Task description: Report, from the records below, every line where the word "Cmmm" appears.

Materials provided:
First-principles data

* MgCuAl in Imma: HISS average volume per atom 16 Å^3/atom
Simulation summary

crystal & symmetry & system & theory & result & measured \\
\hline
B2 RuTa & - & - & DFT (PBE) & a 3.174 Å; crystallographic density D$_{x}$ 14.64 g/cm³; mean NN distance 2.749 Å & a = 3.187 Å (diffraction); RuTa (L1_0, P4/mmm): density = 14.83 g/cm³ \\
ZrSe3 & P21/m & +1% uniaxial strain along [010] & r2SCAN+D3(BJ) & a 5.418 Å; b lattice parameter 3.797 Å; c 9.445 Å; crystallographic density D$_{x}$ 5.658 g/cm³; mean NN distance 2.542 Å; shortest Se–X distance (X in the first shell) 2.345 Å & ZrSe3 (P21/m): a = 5.411, b = 3.749, c = 9.44 Å (on the paper's own axes) \\
CoCuAl & Fmmm, #69 & - & DFT (PBEsol) & a 4.596 Å; b lattice parameter 7.740 Å; c 8.359 Å; crystallographic density D$_{x}$ 6.677 g/cm³; mean NN distance 2.319 Å & - \\
BaMg$_{2}$P$_{2}$ & P$\bar{3}$m1, #164 & +1.5% equibiaxial strain in (0001) & DFT (PBEsol) & a 4.407 Å; c 7.435 Å; crystallographic density D$_{x}$ 3.292 g/cm³; mean NN distance 2.745 Å; shortest Ba–X distance (X in the first shell) 3.253 Å; longest Ba bond length in the first coordination shell 3.253 Å & unstrained BaMg2P2 (P-3m1): a = 4.367 Å (powder, Guinier X-ray diffraction) \\
TmFe5Ge & Pnma, No. 62 & - & DFT (PBE) & a 7.888 Å; b lattice parameter 4.884 Å; c 9.993 Å & - \\
TaNbO$_{5}$ & C2/m, #12 & - & r2SCAN meta-GGA & a 7.681 Å; b lattice parameter 7.720 Å; c 6.823 Å; crystallographic density D$_{x}$ 6.064 g/cm³; mean NN distance 1.928 Å; β angle of the conventional unit cell 106.7 ° & - \\
VWN2 & Pmm2 & - & DFT (PBEsol) & a 2.745 Å; b lattice parameter 2.801 Å; c 4.826 Å; crystallographic density D$_{x}$ 11.76 g/cm³; mean NN distance 2.106 Å; shortest W–X distance (X in the first shell) 2.121 Å & - \\
MgGeTe$_{3}$ & Pm, #6 & -1.2% equibiaxial strain in (001) & rev-vdW-DF2 & a 9.883 Å; b lattice parameter 4.275 Å; c 14.02 Å; crystallographic density D$_{x}$ 5.380 g/cm³; mean NN distance 2.827 Å; shortest Te–X distance (X in the first shell) 2.786 Å & - \\
Cr$_{2}$Nb$_{2}$C$_{3}$Si & P3m1, #156 & +1% equibiaxial strain in (0001) & DFT-LDA & a 3.036 Å; c 21.51 Å; crystallographic density D$_{x}$ 6.844 g/cm³; mean NN distance 2.135 Å; shortest Si–X distance (X in the first shell) 2.494 Å; longest Si bond length in the first coordination shell 3.155 Å & - \\
PdNb$_{2}$S$_{3}$Se$_{3}$ & Cm, #8 & uniaxially strained by +0.8% along [010] & PBE+D3(BJ) & a 11.97 Å; b lattice parameter 3.305 Å; c 10.05 Å; crystallographic density D$_{x}$ 5.789 g/cm³; mean NN distance 2.460 Å; shortest Se–X distance (X in the first shell) 2.451 Å & - \\
MnGeO$_{3}$ ilmenite & - & at a pressure of 20 GPa & r2SCAN meta-GGA & a 4.902 Å; c 13.78 Å; crystallographic density D$_{x}$ 6.102 g/cm³; mean NN distance 1.871 Å; shortest Mn–X distance (X in the first shell) 2.020 Å; longest Mn bond length in the first coordination shell 2.224 Å & MnGeO3 (R-3) at ambient pressure: a = 5.015, c = 14.324 Å (X-ray diffraction); MnGeO3 (orthopyroxene (enstatite type), Pbca) at ambient pressure: density = 4.777 g/cm³ (X-ray lattice constants) \\
AlB5N6 & Amm2 & at 6 GPa & rev-vdW-DF2 & a 5.960 Å; b lattice parameter 2.576 Å; c 13.70 Å; crystallographic density D$_{x}$ 2.607 g/cm³; mean NN distance 1.468 Å; shortest N–X distance (X in the first shell) 1.370 Å & - \\
Ca$_{3}$Ru$_{2}$MnO$_{9}$ & P1, #1 & - & PBE+U & a 5.423 Å; b lattice parameter 5.449 Å; c 6.900 Å & - \\
ordered ZnS$_{0.8}$Se$_{0.2}$ & R3m, #160 & - & DFT (PBEsol) & a 3.825 Å; c 46.99 Å; crystallographic density D$_{x}$ 4.469 g/cm³; mean NN distance 2.330 Å & - \\
Fe$_{2}$OSe & Cmmm, #65 & +2% equibiaxial strain in (001) & DFT (PBEsol) & a 5.532 Å; b lattice parameter 5.548 Å; c 3.448 Å; crystallographic density D$_{x}$ 6.485 g/cm³; mean NN distance 2.121 Å; shortest Fe–X distance (X in the first shell) 1.959 Å & - \\
Fe$_{6}$CoNi & Amm2, #38 & +0.5% equibiaxial strain in (001) & DFT (PBEsol) & a 2.824 Å; b lattice parameter 7.954 Å; c 7.886 Å; crystallographic density D$_{x}$ 8.488 g/cm³; mean NN distance 2.407 Å; shortest Ni–X distance (X in the first shell) 2.414 Å & - \\
ordered Sn$_{0.5}$Ge$_{0.5}$Te & Cm, #8 & -1.5% equibiaxial strain in (100) & DFT-LDA & a 7.518 Å; b lattice parameter 4.212 Å; c 7.372 Å; crystallographic density D$_{x}$ 6.712 g/cm³; mean NN distance 2.893 Å; longest Te bond length in the first coordination shell 3.179 Å & - \\
KLiTa$_{2}$O$_{6}$ & R3, #146 & at a pressure of 3 GPa & DFT (PBEsol) & a 5.470 Å; c 13.78 Å; crystallographic density D$_{x}$ 7.029 g/cm³; mean NN distance 2.017 Å; shortest Ta–X distance (X in the first shell) 1.929 Å; longest Ta bond length in the first coordination shell 2.039 Å & - \\
ordered ZrS$_{1.5}$Te$_{0.5}$ & Pmn2$_{1}$, #31 & -1% equibiaxial strain in (010) & rev-vdW-DF2 & a 3.559 Å; b lattice parameter 13.14 Å; c 6.217 Å; crystallographic density D$_{x}$ 4.639 g/cm³; mean NN distance 2.577 Å; shortest Te–X distance (X in the first shell) 2.865 Å & - \\
YInTe$_{2}$Cl$_{2}$ & - & atomically thin sheet & DFT (PBE) & a 7.910 Å; b lattice parameter 8.079 Å; mean NN distance 2.683 Å; separation of the outermost nuclei along the surface normal 3.536 Å; shortest Y–X distance (X in the first shell) 2.663 Å; longest Y bond length in the first coordination shell 3.170 Å & - \\
TaW2MoS8 & P-6m2 & -1% biaxial strain in the (0001) plane & PBE+D3(BJ) & a 3.158 Å; c 24.16 Å; crystallographic density D$_{x}$ 7.171 g/cm³; mean NN distance 2.414 Å; shortest W–X distance (X in the first shell) 2.408 Å; longest W bond length in the first coordination shell 2.408 Å & - \\
Mn$_{2}$PbNb$_{2}$O$_{9}$ & Cmc2$_{1}$, #36 & - & PBE+U & a 24.14 Å; b lattice parameter 5.663 Å; c 5.560 Å & - \\
HfRhGe & P$\bar{6}$2m, #189 & at a pressure of 8 GPa & r2SCAN meta-GGA & a 6.486 Å; c 3.866 Å; crystallographic density D$_{x}$ 12.53 g/cm³; mean NN distance 2.572 Å; shortest Ge–X distance (X in the first shell) 2.486 Å; longest Ge bond length in the first coordination shell 2.758 Å & HfRhGe (P-62m) at ambient pressure: a = 6.591, c = 3.882 Å (X-ray powder diffraction) \\
NiCu$_{3}$ & Cmmm, #65 & - & r2SCAN meta-GGA & a 2.665 Å; b lattice parameter 4.099 Å; c 8.213 Å; crystallographic density D$_{x}$ 9.229 g/cm³; mean NN distance 2.430 Å; shortest Ni–X distance (X in the first shell) 2.425 Å & - \\
Fe$_{7}$W & Im$\bar{3}$m, #229 & - & DFT (PBEsol) & a 5.704 Å; crystallographic density D$_{x}$ 10.28 g/cm³; mean NN distance 2.470 Å; shortest W–X distance (X in the first shell) 2.470 Å; longest W bond length in the first coordination shell 2.470 Å & - \\
HfZr3C4 & Pm-3m & +2% uniaxial strain along [111] & r2SCAN meta-GGA & a 4.713 Å; crystallographic density D$_{x}$ 7.940 g/cm³; mean NN distance 2.356 Å; shortest Hf–X distance (X in the first shell) 2.356 Å; longest Hf bond length in the first coordination shell 2.356 Å; avg. transverse strain ε$_{T}$ -0.387 % & - \\
HfTiSi2 & Pmc21 & +1.2% uniaxial strain along [100] & DFT (PBEsol) & a 3.741 Å; b lattice parameter 5.099 Å; c 6.646 Å; crystallographic density D$_{x}$ 7.401 g/cm³; mean NN distance 2.530 Å; shortest Hf–X distance (X in the first shell) 2.613 Å & - \\
BaSnO$_{2}$S & P4/mmm, #123 & - & DFT (PBE) & a 4.281 Å; c 5.062 Å; crystallographic density D$_{x}$ 5.729 g/cm³; mean NN distance 2.396 Å; shortest O–X distance (X in the first shell) 2.141 Å; longest O bond length in the first coordination shell 2.141 Å & - \\
ordered PdTe$_{0.5}$Se$_{1.5}$ & P2$_{1}$, #4 & -0.75% equibiaxial strain in (010) & DFT (PBEsol) & a 6.220 Å; b lattice parameter 6.313 Å; c 6.232 Å; crystallographic density D$_{x}$ 7.837 g/cm³; mean NN distance 2.557 Å; shortest Pd–X distance (X in the first shell) 2.526 Å & - \\
MgHfTa$_{2}$O$_{8}$ & C2, #5 & uniaxially strained by +1% along [001] & DFT (PBE) & a 6.810 Å; b lattice parameter 10.75 Å; c 4.992 Å; crystallographic density D$_{x}$ 8.487 g/cm³; mean NN distance 1.953 Å; shortest Mg–X distance (X in the first shell) 2.101 Å & - \\
WGeSi & I4mm, #107 & -1.5% equibiaxial strain in (001) & DFT (PBEsol) & a 3.208 Å; c 8.070 Å; crystallographic density D$_{x}$ 11.38 g/cm³; mean NN distance 2.619 Å; shortest Ge–X distance (X in the first shell) 2.648 Å; longest Ge bond length in the first coordination shell 2.667 Å & - \\
TiO$_{2}$ (anatase) & - & -2.4% equibiaxial strain in (001) & DFT (PBE) & a 3.711 Å; c 10.09 Å; crystallographic density D$_{x}$ 3.818 g/cm³; mean NN distance 1.918 Å; shortest Ti–X distance (X in the first shell) 1.918 Å; longest Ti bond length in the first coordination shell 2.037 Å & unstrained TiO2 (anatase, I41/amd): a = 3.784, c = 9.515 Å, density = 3.894 g/cm³ (298 K) \\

Your response:
Fe$_{2}$OSe & Cmmm, #65 & +2% equibiaxial strain in (001) & DFT (PBEsol) & a 5.532 Å; b lattice parameter 5.548 Å; c 3.448 Å; crystallographic density D$_{x}$ 6.485 g/cm³; mean NN distance 2.121 Å; shortest Fe–X distance (X in the first shell) 1.959 Å & - \\
NiCu$_{3}$ & Cmmm, #65 & - & r2SCAN meta-GGA & a 2.665 Å; b lattice parameter 4.099 Å; c 8.213 Å; crystallographic density D$_{x}$ 9.229 g/cm³; mean NN distance 2.430 Å; shortest Ni–X distance (X in the first shell) 2.425 Å & - \\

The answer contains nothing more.